When I started trying to host operations at my layout, I found this was a great way to frustrate friends. My small steam locomotives, tight curves, and garage environment meant that I had tons of stalls. Poor track caused derailments. Seth and Byron probably spent half their time that first night nudging the locomotives over dead spots.

After that session and a couple other unsuccessful ones, I got religion about making the layout operate smoothly. I'd originally used Shinohara track switches with Caboose ground throws to hold the points in place. This worked for about six months, but after a while, dirt got in the way and power didn't make it to the switches. I ended up replacing every ground throw on the layout with a Tortoise switch machine, and used the contacts on the Tortoise to make sure power got to the switch correctly. Then I found that the Tortoises would switch power too quickly and cause shorts, so I had to crawl under the layout, remove every switch machine, open it up, and grind the PC board traces down so the power wouldn't get switched til the points moved. If you didn't understand any of that because you're not a model railroader, don't worry - just understand I did a huge amount of painful work because I wanted to make sure people enjoyed operations on my layout.

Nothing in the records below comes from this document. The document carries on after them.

TiHf$_{2}$ScC$_{4}$ in R$\bar{3}$m, no. 166, (01$\bar{1}$8) surface, slab: large by learned potential, on a structure that it relaxed and DFT didn't -> MLIP adsorption energy of H (MLIP-relaxed structure, no DFT relaxation) -1.37 eV
ZnRu in P4/nmm, no. 129, (001) surface by learned potential, on a structure that it relaxed and DFT didn't -> MLIP adsorption energy of H (MLIP-relaxed structure, no DFT relaxation) 0.12 eV, E$_{ads}$ of CO (MLIP energy and geometry, no DFT relaxation) -0.23 eV, MLIP-predicted ΔE_H* − ΔE_CO* on a structure relaxed with the MLIP only 0.35 eV
Pt$_{4}$HgTe$_{3}$ in P$\bar{3}$m1, no. 164, (0001) surface by learned potential, on a structure that it relaxed and DFT didn't -> MLIP adsorption energy of H (MLIP-relaxed structure, no DFT relaxation) 0.47 eV
η-carbide Ni$_{3}$Mo$_{3}$C, (111) surface by learned potential, on a structure that it relaxed and DFT didn't -> MLIP adsorption energy of H (MLIP-relaxed structure, no DFT relaxation) -0.77 eV, E$_{ads}$ of OH (MLIP energy and geometry, no DFT relaxation) -1.09 eV, MLIP-predicted ΔE_H* − ΔE_OH* on a structure relaxed with the MLIP only 0.31 eV
TiZr$_{3}$Sb$_{5}$ in P6$_{3}$/mcm, no. 193, (10$\bar{1}$0) surface, slab: large by learned potential, on a structure that it relaxed and DFT didn't -> MLIP adsorption energy of H (MLIP-relaxed structure, no DFT relaxation) 0.16 eV
Nb$_{4}$C$_{2}$N in I4/mmm, no. 139, (100) surface by learned potential, on a structure that it relaxed and DFT didn't -> MLIP adsorption energy of H (MLIP-relaxed structure, no DFT relaxation) -0.71 eV, MLIP adsorption energy of N (MLIP-relaxed structure, no DFT relaxation) -2.82 eV, MLIP-predicted adsorption energy difference (H minus N) at the MLIP-optimized geometry without DFT reoptimization 2.11 eV
Al$_{7}$Ga$_{5}$Mo$_{16}$B$_{16}$ in Cmm2, no. 35, (001) surface, slab: large by learned potential, on a structure that it relaxed and DFT didn't -> MLIP adsorption energy of H (MLIP-relaxed structure, no DFT relaxation) -0.40 eV, MLIP adsorption energy of C (MLIP-relaxed structure, no DFT relaxation) 2.54 eV, MLIP adsorption energy of O (MLIP-relaxed structure, no DFT relaxation) 0.10 eV, E$_{ads}$ of CO (MLIP energy and geometry, no DFT relaxation) -0.26 eV
Nb5Ga3Al18 in Cmmm, (010) surface, slab: large by learned potential, on a structure that it relaxed and DFT didn't -> MLIP adsorption energy of H (MLIP-relaxed structure, no DFT relaxation) 0.18 eV, MLIP adsorption energy of N (MLIP-relaxed structure, no DFT relaxation) -0.92 eV, MLIP-predicted adsorption energy difference (H minus N) at the MLIP-optimized geometry without DFT reoptimization 1.10 eV
GaFeIr$_{2}$ in Fm$\bar{3}$m, no. 225, (110) surface by learned potential, on a structure that it relaxed and DFT didn't -> MLIP adsorption energy of H (MLIP-relaxed structure, no DFT relaxation) -0.70 eV
Zr$_{4}$Ge$_{3}$Si$_{4}$P in Amm2, no. 38, (001) surface, slab: large by learned potential, on a structure that it relaxed and DFT didn't -> MLIP adsorption energy of H (MLIP-relaxed structure, no DFT relaxation) -0.47 eV, MLIP adsorption energy of S (MLIP-relaxed structure, no DFT relaxation) -1.38 eV, MLIP-predicted adsorption energy difference (H minus S) at the MLIP-optimized geometry without DFT reoptimization 0.91 eV
TiNb4S9 in P63/mmc, (0001) surface, slab: large by learned potential, on a structure that it relaxed and DFT didn't -> MLIP adsorption energy of H (MLIP-relaxed structure, no DFT relaxation) -0.27 eV, MLIP adsorption energy of N (MLIP-relaxed structure, no DFT relaxation) -0.23 eV, MLIP-predicted adsorption energy difference (H minus N) at the MLIP-optimized geometry without DFT reoptimization -0.04 eV
Fe$_{8}$LaCa$_{3}$As$_{8}$ in P4/mmm, no. 123, (001) surface, slab: large by learned potential, on a structure that it relaxed and DFT didn't -> MLIP adsorption energy of H (MLIP-relaxed structure, no DFT relaxation) 0.41 eV, E$_{ads}$ of CO (MLIP energy and geometry, no DFT relaxation) -0.40 eV, MLIP-predicted ΔE_H* − ΔE_CO* on a structure relaxed with the MLIP only 0.81 eV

First-principles data

Compound & Space group & System & Method & Remark & Result & experiment \\
\hline
CaSn$_{2}$ & P-3m1 & - & LAK & - & formation energy per atom -0.3 eV per atom & - \\
ZrSeTe & P6$_{3}$mc & - & HSE06+D3(BJ) & - & volume per atom 27 Å³ per atom & - \\
In$_{2}$H$_{2}$O$_{2}$SeS & Pm & - & r2SCAN & - & calculated density 4.709 g/cm³; average nearest-neighbor distance ⟨d$_{NN}$⟩ 1.630 Å; length of lattice vector a 6.033 Å; unit cell dimension b 3.735 Å; unit cell dimension c 6.262 Å; cell angle beta (conventional cell) 110.5 ° & - \\
cubic BAs & - & uniaxially strained by +1.5% along [001] & HISS & without LO-TO splitting & maximum zone-center phonon frequency (no LO-TO splitting) 736 cm⁻¹ & unstrained BAs (zinc blende, F-43m): highest zone-centre phonon = 698 cm⁻¹ (single crystal, 294 K, Raman spectroscopy) \\
HfGe & Fm-3m & - & PET-OMAD-S (machine-learned potential) & - & Hill-averaged shear modulus G$_{H}$ 60.73 GPa; isotropic Young's modulus in the Voigt–Reuss–Hill (VRH) scheme 156.2 GPa; elastic modulus C$_{11}$ 306.1 GPa; elastic modulus C$_{12}$ 29.07 GPa; elastic modulus C$_{44}$ 32.35 GPa; highest Γ-point phonon frequency of the simulation cell 230.9 cm⁻¹ & - \\
Cd$_{2}$HgZn$_{2}$Te$_{5}$ & R3m & - & PET-OMAD-S+D3(BJ) (machine-learned potential) & - & elastic modulus C$_{44}$ 13.28 GPa; ν$_{VRH}$ 0.352; polycrystalline P-wave velocity 3.257 km s⁻¹; aggregate shear-wave velocity V$_{S}$ 1.556 km s⁻¹; θ$_{D}$^el 166.6 K & - \\
In$_{6}$P$_{5}$Sb & C222 & - & r2SCAN & - & formation energy per atom -0.3 eV per atom & - \\
Al$_{5}$PSb$_{4}$ & I-4 & - & PBEsol & - & m$_{h}$* (harmonic average over directions) 0.231 m_e; Hill-averaged shear modulus G$_{H}$ 31.37 GPa; isotropic Young's modulus in the Voigt–Reuss–Hill (VRH) scheme 79.97 GPa; elastic modulus C$_{11}$ 94.73 GPa; elastic modulus C$_{12}$ 38.04 GPa & - \\
Hg5S3Te2 & I-4m2 & - & HISS & - & calculated lowest direct band-gap energy E$_{dir}$ 0.169 eV & - \\
HfSSe & P3m1 & biaxially strained by -0.8% in the (0001) plane & r2SCAN+D3(BJ) & without LO-TO splitting & maximum zone-center phonon frequency (no LO-TO splitting) 328 cm⁻¹ & - \\
SrRhGe3 & I4mm & at 5 GPa & PBEsol & - & average DOS within approximately ±0.2 eV of the Fermi level 0.331 states/eV per atom & - \\
GeSb$_{3}$ & R-3m & - & r2SCAN+rVV10 & - & volume per atom 28 Å³ per atom & - \\
Cs$_{2}$PdF$_{6}$ & Fm-3m & - & HSE06@PBE & - & calculated lowest direct band-gap energy E$_{dir}$ 4.582 eV & - \\
SrBeSbH & P3m1 & - & PET-OMat-S (machine-learned potential) & - & formation energy per atom -0.6 eV per atom & - \\
ZnAlBO$_{4}$ & I-4 & P = 12 GPa & vdW-DF3-opt1 & - & calculated energy gap 4.4 eV & - \\
SiSn & P-6m2 & P = 1.5 GPa & r2SCAN & - & calculated energy gap 0.4 eV & - \\
zircon-type HfSiO$_{4}$ & - & uniaxially strained by -2% along [110] & HSE06 & - & calculated lowest direct band-gap energy E$_{dir}$ 7.680 eV & - \\
MgCdSe2 & I-42d & - & TPSS & doubtful: it includes the strain energy of another functional's geometry & formation energy per atom -1.0 eV per atom & - \\
LiAlI$_{4}$ & I-4 & - & N12 & doubtful: it relaxed to a cell whose proportions differ from the given one's by over 8% & elastic modulus C$_{13}$ 1.66 GPa; elastic modulus C$_{33}$ 4.77 GPa; elastic modulus C$_{44}$ 2.16 GPa; ν$_{VRH}$ 0.128; polycrystalline P-wave velocity 1.104 km s⁻¹; aggregate shear-wave velocity V$_{S}$ 0.721 km s⁻¹ & - \\
Ti$_{3}$MoIn$_{2}$ & P4/mmm & - & PBEsol & - & average DOS within approximately ±0.2 eV of the Fermi level 0.628 states/eV per atom; Hill-averaged shear modulus G$_{H}$ 57.43 GPa; isotropic Young's modulus in the Voigt–Reuss–Hill (VRH) scheme 149.6 GPa; elastic modulus C$_{11}$ 202.7 GPa; elastic modulus C$_{12}$ 99.96 GPa; elastic modulus C$_{13}$ 98.13 GPa & - \\
Na$_{2}$InAlSe$_{4}$ & I-4 & - & PBEsol & - & electron effective mass 0.22 m_e & - \\
AlB3N4 & P-4m2 & +1.5% uniaxial strain along [110] & PBEsol & - & lowest optical phonon frequency at Γ (imaginary shown as negative) 274.9 cm⁻¹; isotropic average of the lattice thermal conductivity tensor at 300 K 220.2 W/m-K; κ$_{ph}$(300 K) perpendicular to the c axis 259.4 W/m-K; lattice thermal conductivity κ$_{L}$ along c at 300 K 141.8 W/m-K; directionally averaged lattice thermal conductivity at 300 K without isotope scattering 244.1 W/m-K & - \\
HfZr2Ti3Nb3Pd3 & Cmm2 & - & PBEsol & - & formation energy per atom -0.3 eV per atom & - \\
chalcopyrite AgAlTe$_{2}$ & - & uniaxially strained by -0.8% along [110] & r2SCAN & - & strain averaged over the two transverse directions 0.269 % & - \\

I also figured out that my small brass steamers weren't behaving great either. In these locomotives, the wheels on the right hand side of the locomotive would pick up power from one rail, and the wheels on the left hand side of the tender would pick up power from the other rail. If dirt and uneven track kept a couple wheels from making contact, it wasn't hard to have the locomotive stall. I found Lenz's power modules could let a locomotive run for a couple seconds without power, so I put one in a locomotive and enjoyed the lack of stalls. (That locomotive moves beautifully and smoothly; the only problem is that it doesn't have a sound decoder so it's a bit quiet. Come and see it anyway!) Mark Gurries also pointed me at a web page which describes how to connect a capacitor to common decoders to get similar stall-proof behavior. Both helped, but the operating sessions still had stalls.

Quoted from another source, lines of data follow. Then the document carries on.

{"compound": "NaCuC₂", "space_group": "P4/mmm", "system": "-2% biaxial strain in the (110) plane", "method": "DFT (r2SCAN)", "strain normal to the (110) plane [%]": 0.751}
{"compound": "In3GaAs4", "space_group": "P-4m2", "system": "+0.75% biaxial strain in the (110) plane", "method": "DFT (r2SCAN)", "strain normal to the (110) plane [%]": -0.783}
{"compound": "TaRu₅Si₄", "space_group": "P4/mmm", "system": "+1.5% biaxial strain in the (110) plane", "method": "DFT (r2SCAN)", "strain normal to the (110) plane [%]": -1.570}
{"compound": "Ta2Si3C4Ge", "space_group": "I-4m2", "system": "-1.5% biaxial strain in the (110) plane", "method": "DFT (r2SCAN)", "strain normal to the (110) plane [%]": 1.640}
{"compound": "GeSe₂", "space_group": "I4̄2d", "system": "-3% biaxial strain in the (110) plane", "method": "DFT (r2SCAN)", "strain normal to the (110) plane [%]": 3.253}
{"compound": "Y3Ru2In", "space_group": "P4/mmm", "system": "-2% biaxial strain in the (110) plane", "method": "DFT (r2SCAN)", "strain normal to the (110) plane [%]": 1.811}
{"compound": "La₅Ag", "space_group": "P4/mmm", "system": "+3% biaxial strain in the (110) plane", "method": "DFT (r2SCAN)", "strain normal to the (110) plane [%]": -3.052}
{"compound": "rutile SnO2", "space_group": "P42/mnm", "system": "-1% biaxial strain in the (110) plane", "method": "DFT (r2SCAN)", "strain normal to the (110) plane [%]": 0.393}
{"compound": "CdAs₂", "space_group": "I4₁22", "system": "-4.5% biaxial strain in the (110) plane", "method": "hybrid DFT (HSE06)", "strain normal to the (110) plane [%]": 2.817}
{"compound": "Ag8Al", "space_group": "I4/mmm", "system": "+3% biaxial strain in the (110) plane", "method": "DFT (r2SCAN)", "strain normal to the (110) plane [%]": -4.720}
{"compound": "Bi₂OS₂", "space_group": "P4/nmm", "system": "+1.5% biaxial strain in the (110) plane", "method": "HSE06+D3", "strain normal to the (110) plane [%]": -0.481}
{"compound": "AlN", "space_group": "P4₂/mnm", "system": "+2% biaxial strain in the (110) plane", "method": "DFT (r2SCAN)", "strain normal to the (110) plane [%]": -1.118}
{"compound": "NaZn₂GaO₄", "space_group": "I4̄2m", "system": "+1% biaxial strain in the (110) plane", "method": "DFT (r2SCAN)", "strain normal to the (110) plane [%]": -1.065}
{"compound": "Ta₂Si", "space_group": "I4/mcm", "system": "-2.4% biaxial strain in the (110) plane", "method": "DFT (r2SCAN)", "strain normal to the (110) plane [%]": 1.736}
{"compound": "chalcopyrite ZnGeP₂", "space_group": "I4̄2d", "system": "+0.5% biaxial strain in the (110) plane", "method": "DFT (r2SCAN)", "strain normal to the (110) plane [%]": -0.253}
{"compound": "Ca₁₀CuAg", "space_group": "I4/mmm", "system": "+2.4% biaxial strain in the (110) plane", "method": "DFT (r2SCAN)", "strain normal to the (110) plane [%]": -1.110}
{"compound": "TlSe-type InGaTe2", "space_group": "I4/mcm", "system": "-1% biaxial strain in the (110) plane", "method": "DFT (r2SCAN)", "strain normal to the (110) plane [%]": 0.765}
{"compound": "CuGa3As2Te2", "space_group": "P-4m2", "system": "+0.5% biaxial strain in the (110) plane", "method": "DFT (r2SCAN)", "strain normal to the (110) plane [%]": -0.478}
{"compound": "Li₃NbO₄", "space_group": "I4/mmm", "system": "-0.75% biaxial strain in the (110) plane", "method": "DFT (r2SCAN)", "strain normal to the (110) plane [%]": 0.358}
{"compound": "GaAl₂As₃", "space_group": "I4̄m2", "system": "+2.4% biaxial strain in the (110) plane", "method": "DFT (r2SCAN)", "strain normal to the (110) plane [%]": -2.259}
{"compound": "β-cristobalite SiO₂", "space_group": "I4̄2d", "system": "+4.5% biaxial strain in the (110) plane", "method": "hybrid DFT (HSE06)", "strain normal to the (110) plane [%]": -0.783}
{"compound": "CsKNa2Te2", "space_group": "P4mm", "system": "+1.2% biaxial strain in the (110) plane", "method": "hybrid DFT (HSE06)", "strain normal to the (110) plane [%]": -0.835}
{"compound": "LuSc₃S₄F₄", "space_group": "I4mm", "system": "+1.5% biaxial strain in the (110) plane", "method": "DFT (r2SCAN)", "strain normal to the (110) plane [%]": -1.349}
{"compound": "TaCo₂B₂", "space_group": "I4/mmm", "system": "-1.5% biaxial strain in the (110) plane", "method": "DFT (r2SCAN)", "strain normal to the (110) plane [%]": 0.800}
{"compound": "ZrNbSn", "space_group": "I4/mmm", "system": "+2% biaxial strain in the (110) plane", "method": "DFT (r2SCAN)", "strain normal to the (110) plane [%]": -0.737}
{"compound": "LaAg₂Al₂", "space_group": "I4/mmm", "system": "+1.5% biaxial strain in the (110) plane", "method": "DFT (r2SCAN)", "strain normal to the (110) plane [%]": -1.547}
{"compound": "W₂B", "space_group": "I4/mcm", "system": "+0.75% biaxial strain in the (110) plane", "method": "DFT (r2SCAN)", "strain normal to the (110) plane [%]": -0.580}
{"compound": "RuIn₃", "space_group": "P4₂/mnm", "system": "-1% biaxial strain in the (110) plane", "method": "DFT (r2SCAN)", "strain normal to the (110) plane [%]": 0.706}
{"compound": "β-BeO", "system": "+2% biaxial strain in the (110) plane", "method": "DFT (r2SCAN)", "strain normal to the (110) plane [%]": -1.000}
{"compound": "La₂PdZnAs₂O₂", "space_group": "P4̄m2", "system": "+2.4% biaxial strain in the (110) plane", "method": "DFT (r2SCAN)", "strain normal to the (110) plane [%]": -1.886}
{"compound": "SrMgZnGa₂", "space_group": "I4̄m2", "system": "+1.5% biaxial strain in the (110) plane", "method": "DFT (r2SCAN)", "strain normal to the (110) plane [%]": -0.885}
{"compound": "Zr₃GeO₈", "space_group": "I4̄2m", "system": "+1% biaxial strain in the (110) plane", "method": "DFT (r2SCAN)", "strain normal to the (110) plane [%]": -0.783}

Finally, I realized I'd have to be strict on layout cleanliness. I ended up writing up a checklist of cleanup tasks before an operating session. I assume everyone with an operating layout has a similar list, but I've never seen anyone talk about their list. My list (which takes a few hours to complete) includes:

  • Sweep the garage, and vacuum the sections of indoor-outdoor rug around the layout.
  • Go on cobweb and dust patrol on areas around the layout.
  • Vacuum all track on the layout, hidden and not hidden.
  • Vacuum particularly dusty parts of the layout.
  • Wipe down all track with a cloth soaked in alcohol. Keep wiping til the rag comes off clean.

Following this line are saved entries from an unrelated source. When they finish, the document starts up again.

Simulation summary

Compound, Space group, System, Theory, Remark, Result
Al3N2P, I-4m2, -, PET-OMAD-S (machine-learned potential), -, shear modulus (Hill average) 67.36 GPa; Young's modulus (Hill average) 174.7 GPa; elastic constant C11 226.1 GPa; elastic constant C12 83.57 GPa; elastic constant C13 119.3 GPa; elastic constant C33 192.6 GPa
TaTiHf2Nb2Si4, P2/m, -, PET-OMat-S (machine-learned potential), -, shear modulus (Hill average) 103.4 GPa; Young's modulus (Hill average) 257.2 GPa; highest zone-centre vibration of the computed cell 458.0 cm⁻¹; energy of mixing from TaTiNb4Si4 and TaTiHf4Si4 in the P4/m structure 4.057 meV/atom; Poisson's ratio (Hill average) 0.244; longitudinal speed of sound in a polycrystal 5.865 km/s
Rb2LiBi, Cmcm, -1% isotropic strain within the (001) plane, PBEsol, -, "energy relative to the unstrained cell 0.624 meV/atom; mean in-plane stress, positive in tension -0.253 GPa"
Sc3PdO, I4/mcm, -, PBEsol, -, density of states within about 0.2 eV of the Fermi level 0.904 states/eV per atom
SrThBr6, R-3, in the SrThCl6 lattice, SG4, -, lowest optical phonon at the zone centre (negative if imaginary) 31.84 cm⁻¹
TiAgCu4, F-43m, shear strain of +1.5% between the [001] and [110] directions, r2SCAN, -, lowest optical phonon at the zone centre (negative if imaginary) 96.07 cm⁻¹
CsYS2O8, P-3m1, -, HSE06, -, theoretical band gap 7.19 eV
Nb3Si2, P4/mbm, -, PET-MAD-S 1.6 (machine-learned potential), -, energy of formation -0.73 eV per atom
TiPd2Zn, I4/mmm, -, optPBE-vdW, -, density of states within about 0.4 eV of the Fermi level 0.833 states/eV per atom
Ti2V3, Fmmm, -, r2SCAN, -, density 5.584 g/cm³; mean distance to the nearest neighbour 2.530 Å; lattice constant a 3.076 Å; lattice constant b 4.506 Å; lattice constant c 21.33 Å; mean distance from the Ti site to its 14 nearest neighbours 2.951 Å
LiCd2AlSe4, I-42m, -, N12, without LO-TO splitting, top optical phonon 354 cm⁻¹
BiAlPAs, Cc, -, PBEsol, -, bulk modulus 45 GPa
Zr2SiAsTe2, P-4m2, -, r2SCAN+D3(BJ), without LO-TO splitting, top optical phonon 343 cm⁻¹
Cd4Zn3S6Se, R3m, at a pressure of 1 GPa, Stillinger-Weber (force field), without LO-TO splitting, top optical phonon 453 cm⁻¹
CrHfAs2, P-3m1, -, r2SCAN+SOC, -, net moment 0.00 μB per atom
NbIrCu4, F-43m, -, PBEsol, -, "shear modulus (Hill average) 98.79 GPa; Young's modulus (Hill average) 259.0 GPa; elastic constant C11 378.1 GPa; elastic constant C12 153.4 GPa; elastic constant C44 90.64 GPa; resistivity times mean free path, ρλ (mean over directions) 41.90 10⁻¹⁶ Ω m²"
LuGa2AlO6, R-3, -, LDA, -, mean electron mass 0.35 electron masses
LaAuS3, P21/m, -, optB88-vdW, -, mean electron mass 0.42 electron masses
CaCuAl, I4/mmm, -, mBEEF, -, density of states within about 0.2 eV of the Fermi level 0.322 states/eV per atom; energy relative to the P-62m structure -45.20 meV/atom
Zr2PtNiGe2, P-4m2, in the Ti2PtNiGe2 lattice, N12-SX, -, theoretical smallest direct gap 1.206 eV
Na3AuI2, I4/mmm, -, HISS+SOC, -, bulk modulus 17 GPa
Ag2HgGeSe2Te2, Fmm2, -, LDA, -, lowest optical phonon at the zone centre (negative if imaginary) 14.78 cm⁻¹
In6GaP3As4, R3m, -, PBEsol, -, lowest optical phonon at the zone centre (negative if imaginary) 26.81 cm⁻¹
Cd2Zn3S3Se2, Imm2, +1% isotropic strain within the (010) plane, LDA, -, "energy relative to the unstrained cell 1.653 meV/atom; mean in-plane stress, positive in tension 1.204 GPa"
Li8Po3Te, Pm-3m, -, r2SCAN, -, density 4.556 g/cm³; mean distance to the nearest neighbour 2.861 Å; lattice constant a 6.659 Å; mean distance from Po to its 8 nearest neighbours 2.895 Å; mean distance from Te to its 8 nearest neighbours 2.849 Å
Cs2CaMgAs2, P-4m2, -, mTASK, doubtful, hole mass (harmonic mean over directions) 2.316 m_e
Y4PdZn, P4/mmm, -, SevenNet-0 (machine-learned potential), -, elastic constant C44 13.07 GPa; Poisson's ratio (Hill average) 0.382; longitudinal speed of sound in a polycrystal 3.634 km/s; transverse speed of sound in a polycrystal 1.587 km/s; elastic Debye temperature 179.9 K
CdHg3Zn4Se8, P3m1, in the CdHg3Zn4S8 lattice, GW (G₀W₀@r2SCAN), -, theoretical band gap 0.80 eV
ordered Ba0.5Ca0.5As, P-6m2, -2% uniaxial deformation along [1-100], optB88-vdW, -, "energy relative to the unstrained cell 2.162 meV/atom; uniaxial stress, positive in tension -1.074 GPa"
Ti3Zn, I4/mmm, -, WC, -, energy of formation -0.12 eV per atom
Zn4InGaO7, P63/mmc, +3% uniaxial deformation along [1-100], RS-DDH, -, theoretical smallest direct gap 3.326 eV
CrAu5, C2/m, -, rev-vdW-DF2, not the ground state, density of states within about 0.4 eV of the Fermi level 0.473 states/eV per atom; spin polarisation near the Fermi level 26.67 %; largest spin moment on one atom 3.605 μB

  • Clean all locomotive wheels with alcohol, then wire brush them with either a Kadee driver cleaner or with a wire brush in a dremel tool. Without the wire brush step, I haven't been able to get reliable operation.
  • Clean all plastic car wheels by running them across a paper towel soaked in alcohol. Usually, the metal wheels are clean, but some of the plastic wheels are always amazingly dirty.
  • Check that every track switch moves correctly when the switch on the fascia is thrown. Check that all the frogs are powered by manually touching the switch points the wrong way and listening for a stall.

For a final test, I'll take a balky locomotive (usually a small switch locomotive), and set it loose on the layout. If it stalls, I figure out what happened and clean the track there.



Then there's the general straightening up:


  • Remove unrealistic or inappropriate buildings on the layout.
  • Remove damaged or unrealistic trees.
  • Move garage clutter out of the garage.
  • Hang the drapes hiding the clutter under the layout.
  • Check that all layout signage is in place and readable.

What's in your cleanup checklist for your layout?